Release

It is my last week at my part-time job. I decided to take a little time off for myself and focus on school, and most importantly, put more time in my artwork. This doesn’t seem like a big deal to a lot of people, but it relieves so much stress for me…

In my past artwork, I’ve noticed I’ve paid a lot more attention to details, and have more patience for each pieces. As the years went by, I became so busy that I felt that I couldn’t balance in what I wanted to do anymore. I’ve been filled with anxiety about anything and everything & had a lot of bad art days than good ones. I was easily irritated because I felt that I never had enough time to do anything. I always felt I gave less than half of my time for each of the paintings or drawings I wanted to do…

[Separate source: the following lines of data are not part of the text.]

DFT results

Task: estimate the HSE06+D3(BJ) result for trigonal PtSeTe in P$\bar{3}$m1 (remark: without LO-TO splitting).
Answer: ω$_{max}$(Γ) 225 cm-1

Q: What does HSE06 give for beta-PdCu (P = 16 GPa) (remark: without LO-TO splitting)?
A: The ω$_{max}$(Γ) is 247 cm-1.

Q: What does PET-MAD-S 1.6 (machine-learned potential) give for orthorhombic BaSO$_4$ in Cmcm (remark: without LO-TO splitting)?
A: The ω$_{max}$(Γ) is 1106 cm-1.
When BaSO4 (Pnma) is measured, the highest zone-centre phonon is 1166 cm⁻¹ (295 K, Raman spectroscopy).

Q: What does r2SCAN+D3(BJ) give for α-HgS (remark: without LO-TO splitting)?
A: The ω$_{max}$(Γ) is 342 cm-1.
Experimentally, it has a highest zone-centre phonon of 347.6 cm⁻¹ (cinnabar, powder, Raman spectroscopy).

DFT results

MACE-MPA-0 (machine-learned potential) predicts that Zn2MgS3 [I-4m2, no. 119] ([001], [110] shear strain component = +2.25%) has a strain-induced change in total energy of 1.199 meV atom⁻¹ and a τ of 0.805 GPa.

DFT results

Task: estimate the rev-vdW-DF2 result for W((CH3)3CN)2 adsorbed on W(110) (remark: this method missed its lab check).
Answer: formation energy w.r.t. W(s) + CH4(g) + NH3(g) + H2(g) 3.14 eV

Q: What does RPBE//rev-vdW-DF2 give for CH3C(C)CH adsorbed on Ru(10-11) (remark: the same calculation in rev-vdW-DF2 missed its lab check)?
A: The energy of formation from CH4(g) and H2(g) is 3.85 eV.

Task: estimate the RPBE//rev-vdW-DF2 result for ZnCl on Rh(111) with 11.9 preadsorbed Zn atoms per nm² (A = 1.01 nm²) (remark: the same calculation in rev-vdW-DF2 missed its lab check on clean surfaces; the surface itself rearranges).
Answer: formation energy, ΔE_form, using solid Zn, HCl gas and H2 gas as references -1.95 eV and ΔE_ads relative to the clean surface (positive = weaker adsorption) -0.42 eV

Task: estimate the HSE result for the nitrogen-on-oxygen substitutional defect in InGaZnO4 (amorphous, low density, 4.75 g/cm³) (O position with first-shell Ga at 1.83, 1.85 Å and Zn at 1.90 Å in the undefected host, EF at the CB minimum, (1/2)N2 and (1/2)O2 as energy references) (remark: a learned potential made the glass; not checked against measurements, and a related check on crystals missed; one site in one model).
Answer: E_f (q = -1) 4.37 eV

Q: What does RPBE//rev-vdW-DF2 give for BHOH/Mo(321) (remark: the same calculation in rev-vdW-DF2 missed its lab check)?
A: The formation energy relative to BH3(g), H2O(g) and H2(g) is -2.55 eV.

Task: estimate the r²SCAN+rVV10//rev-vdW-DF2 result for CH3CH adsorbed on Al/Rh-terminated RhAl(110) (remark: the same calculation in rev-vdW-DF2 missed its lab check).
Answer: energy of formation from CH4(g) and H2(g) 2.00 eV

Q: What does r²SCAN+rVV10//rev-vdW-DF2 give for CH3O* on Al/Ir-terminated IrAl(110) (remark: the same calculation in rev-vdW-DF2 missed its lab check)?
A: The formation energy relative to CH4(g), H2O(g) and H2(g) is 0.34 eV.

Q: What does HSE give for one N atom replacing one O atom in amorphous In-Zn oxide (In:Zn atomic ratio 5:1) (averaged over sites, Fermi level at EC, chemical potentials from ½N2 and ½O2) (remark: a learned potential made the glass; not checked against measurements, and a related check on crystals missed; a single hole may be bound too weakly)?
A: The E_f (q = 0) is 4.68 eV.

{"compound": "BiGe₂S₂SbTe₃", "space_group": "Cm, no. 8", "method": "r2SCAN+rVV10", "hole eff. mass (directional harmonic avg.) [m0]": 0.430}
{"compound": "OSn", "space_group": "Pca2₁, no. 29", "method": "rVV10", "hole eff. mass (directional harmonic avg.) [m0]": 1.186}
DFT (r2SCAN) predicts that MnCo₂Pb in No. 225 has an average volume per atom of 14 A^3/atom.
DFT-PBEsol predicts that Mn2FeAs in F-43m has an average volume per atom of 11 A^3/atom.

Computed values

| formula | space group | theory | mean atomic volume [Å³ per atom] | measured |
|---|---|---|---|---|
| TaPd₂ | Immm, No. 71 | optPBE-vdW | 16.0 | volume = 15.36 Å³/atom (diffraction) |
| PbMgSnS₃ | P3m1, No. 156 | PBEsol | 22.4 | - |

DFT results

Ag2GaSe2I (space group Cc, #9) by r2SCAN with spin-orbit coupling -> r2SCAN Rashba coefficient α_R at the CBM 0.15 eV Å, fraction of the CBM spin texture along a single axis (r2SCAN) 51 %, r2SCAN overall share of conduction-band-edge spins along a single axis 51 %, valence-band-edge valley splitting calculated with r²SCAN 0.000 meV
Ca2HgAsP (space group Cmc21, #36) by r2SCAN with spin-orbit coupling -> r2SCAN Rashba coefficient α_R at the CBM 0.17 eV Å, fraction of the CBM spin texture along a single axis (r2SCAN) 77 %, r2SCAN overall share of conduction-band-edge spins along a single axis 77 %, valence-band-edge valley splitting calculated with r²SCAN 0.000 meV
chalcopyrite copper gallium telluride by r2SCAN with spin-orbit coupling -> r2SCAN Rashba coefficient α_R at the CBM 0.00 eV Å, valence-band-edge valley splitting calculated with r²SCAN 0.000 meV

Simulation summary

Q: What does r2SCAN (on a learned potential's structures, which DFT didn't relax again where its forces were small, with any size correction from that potential's own relaxations) give for Cd2PCl2 in P21/c?
A: The chlorine vacancy migration energy for three-dimensional diffusion is 0.33 eV.

Task: estimate the r2SCAN+rVV10 (on a learned potential's structures, which DFT didn't relax again where its forces were small, with any size correction from that potential's own relaxations) result for Cl5CsTl4 in P4/m (ion: Cl, by: vacancy, directions: 3).
Answer: chlorine vacancy migration energy for three-dimensional diffusion 0.27 eV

Simulation summary

* LuNb11O29 (P1): HSE calculated band gap 3.49 eV
* Al4Ge3O12 (C2/m): HSE calculated band gap 4.84 eV
* orthorhombic perovskite lanthanum manganese oxide: HSE calculated band gap 2.69 eV; vs experimental value: band gap = 1.1 eV (approximate value)
* KBaScWO6 (F-43m): r²SCAN calculated band gap 2.72 eV
* ferric tellurite (Pnma): HSE calculated band gap 3.07 eV
* Rb2Zn2HfS5 (Cmcm): DD-r²SCANH with spin-orbit coupling calculated band gap 2.46 eV
* plumbous oxide (Aem2): G0W0 with spin-orbit coupling calculated band gap 2.90 eV; vs experimental value: PbO (litharge (α, tetragonal), P4/nmm): band gap = 1.9 eV
* orthorhombic trizirconium tetranitride: DD-r²SCANH with spin-orbit coupling calculated band gap 0.63 eV; vs experimental value: band gap = 1.8 eV (optical absorption)
* Hf4TeO10 (P-1): r²SCAN calculated band gap 3.53 eV
* rhombohedral lanthanum aluminium oxide (R-3c): DD-RSH-CAM with spin-orbit coupling calculated band gap 6.34 eV; vs experimental value: band gap = 5.6 eV (single crystal, optical measurement)
* lithium magnesium orthophosphate (R3): HSE calculated band gap 7.01 eV
* Rb2ZnSiSe4 (I-42m): HSE calculated band gap 3.45 eV
* PbS3 (P-421m): HSE calculated band gap 1.12 eV
* ZnGa7Al7PbAs16 (C2): HSE calculated band gap 1.21 eV
* CaHgSn (P63mc): r²SCAN calculated band gap 0.00 eV
* HgInPSe (R3m): HSE calculated band gap 0.64 eV
* Be2GeSiAs4 (C2): HSE calculated band gap 1.53 eV
* GdIn31O48 (R-3): HSE calculated band gap 2.64 eV
* KGaPo2 (I4/mcm): HSE calculated band gap 0.93 eV
* hexagonal lanthanum sesquioxide: HSE calculated band gap 5.28 eV; vs experimental value: band gap = 5.4 eV
* W2Mo2Si8H (Cmm2), spin polarisation off: r²SCAN calculated band gap 0.00 eV
* Sr3Lu4O9 (R32): r²SCAN calculated band gap 3.52 eV
* Ag4TiSnS6 (P3): HSE calculated band gap 0.85 eV
* Ca2MgZnAs2Se (R3m), start: r²SCAN: GW (G0W0@r²SCAN) calculated band gap 2.25 eV
* ordered As2Te0.5Se2.5 (Cm): HSE calculated band gap 0.98 eV; vs experimental value: As2Te0.5Se2.5 (alloy, amorphous): optical gap = 1.13 eV (298 K, photon energy where absorption coefficient is about 8 cm-1, optical transmission)
* BiCuCl4 (P2_1/c): HSE calculated band gap 3.18 eV
* HgZn2SiS5 (P1): HSE calculated band gap 3.10 eV
* MgS5Br4 (P1): r²SCAN+rVV10 calculated band gap 1.86 eV
* Al2O2(CN2) (Cmc2_1): HSE calculated band gap 5.04 eV
* bixbyite-type bismuth sesquioxide: HSE calculated band gap 2.72 eV; vs experimental value: Bi2O3 (phase not stated): band gap = 2.8 eV (300 K, direct)
* molybdenum(IV) telluride (P6_3/mmc): HSE06+D3 calculated band gap 1.10 eV; vs experimental value: band gap = 0.88 eV (2H, 300 K, infrared measurement at ambient conditions)
* Bi2Hf35Sn11O96 (P2): r²SCAN calculated band gap 1.10 eV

First-principles data

We ran r2SCAN on a (131)-oriented monoclinic Hf<sub>4</sub>ZrN<sub>6</sub> surface in C2/m and found that its surface energy is 1.42 J/m². We ran r2SCAN on a (102)-oriented orthorhombic ScNbSi surface in Pnma and found that its surface energy is 1.88 J/m². When the (001) surface of Sc4TiN5 in I4/mmm is calculated with r2SCAN, the surface energy is 1.34 J/m². We ran r2SCAN on a (110)-oriented orthorhombic MgV<sub>2</sub>Mo<sub>2</sub>S<sub>8</sub> surface in Imm2 and found that its surface energy is 0.43 J/m².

Within DFT-PBEsol, ruthenium as a solute on the (111) face of copper (space group Fm-3m, cubic) (unreconstructed vicinal (332) surface, close-packed B-type steps (triangular microfacet), terrace width 11.7 Å, Ru adatom on the terrace, one per 7.6 Å of step length) is found to have a magnetic moment of Ru of 1.9 μB.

DFT results

* AgGe2BO6 (C2/c): DFT-r2SCAN C11 114 GPa, C12 43.9 GPa, C13 62.1 GPa, C22 85.3 GPa, C23 73.2 GPa, C33 198 GPa
* PdV3S6 (P-1, no. 2): DFT-r2SCAN C44 35.0 GPa, C55 31.4 GPa, C66 46.3 GPa, C14 -5.3 GPa, C15 8.3 GPa, C16 -9.9 GPa
* rock-salt SrO (Fm-3m): DFT-r2SCAN C11 184 GPa, C12 48.9 GPa, C44 55.4 GPa [experimental value: C11 173 GPa (NaCl type, single crystal, 298 K), C12 46 GPa (298 K), C44 55.6 GPa (rocksalt)]
* CaPtSi2 (Cmcm, no. 63): DFT-r2SCAN C44 59.4 GPa, C55 42.7 GPa, C66 42.8 GPa
* Sr3GaSb3 (P21/c): r2SCAN+rVV10 C44 24.0 GPa, C55 26.4 GPa, C66 26.7 GPa, C15 -1.4 GPa, C25 5.0 GPa, C35 -6.6 GPa
* C26H32N2O8 (P-1, no. 2): r2SCAN+rVV10 C11 18.3 GPa, C12 9.5 GPa, C13 7.7 GPa, C22 18.5 GPa, C23 11.1 GPa, C33 22.8 GPa
* CoSb2S2O4F12 (P-1, no. 2): r2SCAN+U+rVV10 C45 0.9 GPa, C46 0.6 GPa, C56 -4.2 GPa
* Tm2Co3Si5 (C2/c, no. 15): DFT-r2SCAN C44 101 GPa, C55 86.6 GPa, C66 115 GPa, C15 10.7 GPa, C25 1.8 GPa, C35 3.2 GPa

Calculated properties

NbWS4 (P2/m) / HSE06+D3(BJ) (remark: doubtful: the cell and its end members may not have kept one structure) / energy of mixing from NbS2 and WS2 in the P-3m1 structure 0.565 meV/atom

First-principles data

With QSGW with the vertex, we obtain for orthorhombic YF₃ (No. 62) a bandgap Eg (QSGW + vertex) of 13.70 eV and a vertex-corrected QSGW direct band gap of 13.70 eV.
With QSGW with the vertex, we obtain for wurtzite MgSe a bandgap Eg (QSGW + vertex) of 4.64 eV and a vertex-corrected QSGW direct band gap of 4.64 eV. As measured, MgSe (zincblende, F-43m) has a band gap of 4.0 eV.
Calculations on Cd₃BeS₄ (No. 121) with QSGW with the vertex yield a bandgap Eg (QSGW + vertex) of 3.28 eV and a vertex-corrected QSGW direct band gap of 3.28 eV.
Calculations on BaZrN2 (P4/nmm) with QSGW with the vertex yield a bandgap Eg (QSGW + vertex) of 2.56 eV and a vertex-corrected QSGW direct band gap of 2.63 eV. In the lab, BaZrN2 (P4/nmm) shows a band gap of 1.97 eV (polycrystal, optical absorption edge) and a smallest direct gap of 1.99 eV (298 K, diffuse reflectance).
Calculations on HgZnSeS (No. 160) with QSGW with the vertex yield a bandgap Eg (QSGW + vertex) of 1.10 eV and a vertex-corrected QSGW direct band gap of 1.10 eV.
With QSGW with the vertex, we obtain for Ca₂Ta₂O₇ (No. 12) a bandgap Eg (QSGW + vertex) of 8.15 eV and a vertex-corrected QSGW direct band gap of 8.32 eV.
Calculations on Ag2BeSnTe4 (I-42m) with QSGW with the vertex yield a bandgap Eg (QSGW + vertex) of 0.51 eV and a vertex-corrected QSGW direct band gap of 0.51 eV.
Calculations on Cu₂ZnGeTeSe₃ (No. 8) with QSGW with the vertex yield a bandgap Eg (QSGW + vertex) of 0.77 eV and a vertex-corrected QSGW direct band gap of 0.77 eV.
Calculations on Ba2In2O5 (Ima2) with QSGW with the vertex yield a bandgap Eg (QSGW + vertex) of 3.66 eV and a vertex-corrected QSGW direct band gap of 3.66 eV. In the lab, it shows an optical gap of 2.94 eV (at an unstated temperature, by diffuse reflectance spectroscopy, on a polycrystal).
Calculations on SiSe (No. 36) with QSGW with the vertex yield a bandgap Eg (QSGW + vertex) of 1.45 eV and a vertex-corrected QSGW direct band gap of 1.52 eV.
Calculations on Cs2AgBiCl6 double perovskite (Fm-3m) with QSGW with the vertex yield a bandgap Eg (QSGW + vertex) of 3.86 eV and a vertex-corrected QSGW direct band gap of 4.97 eV. In experiments on Cs2AgBiCl6 (Fm-3m), the band gap is 2.5 eV (single crystal, diffuse reflectance).
With QSGW with the vertex, we obtain for In₂TiO₅ (No. 62) a bandgap Eg (QSGW + vertex) of 4.97 eV and a vertex-corrected QSGW direct band gap of 5.00 eV.
With QSGW with the vertex, we obtain for Li₂Ti₄O₉ (No. 165) a bandgap Eg (QSGW + vertex) of 5.62 eV and a vertex-corrected QSGW direct band gap of 5.74 eV.
Calculations on AlSiP (No. 160) with QSGW with the vertex yield a bandgap Eg (QSGW + vertex) of 1.97 eV and a vertex-corrected QSGW direct band gap of 2.78 eV.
Calculated properties

Task: estimate the the study of adsorption in BEEF-vdW (on RPBE's structures) result for the (001) face of InBaLi2 (Pmmn, orthorhombic).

It might not  make sense to anyone in what I feel, but I can’t wait until I can go back to my old self again. Be a happier, less-anxious, inspired, Bess. It may not seem like it, but I felt that I’ve always had a major art block (for months) that I just couldn’t escape from. Hopefully within the next month or two, I can feel happier & focus on the artist that I want to be.

I feel that it is sometimes hard to stay motivated as an artist because you naturally compare yourself to the other artists around you. I’ve already learned that you have to get away from that mindset & use it as inspiration. You are your own artist & no one can be you. Sometimes I forget this because I’m so caught up in wanting things to look perfect. Although, I know that nothing is perfect! 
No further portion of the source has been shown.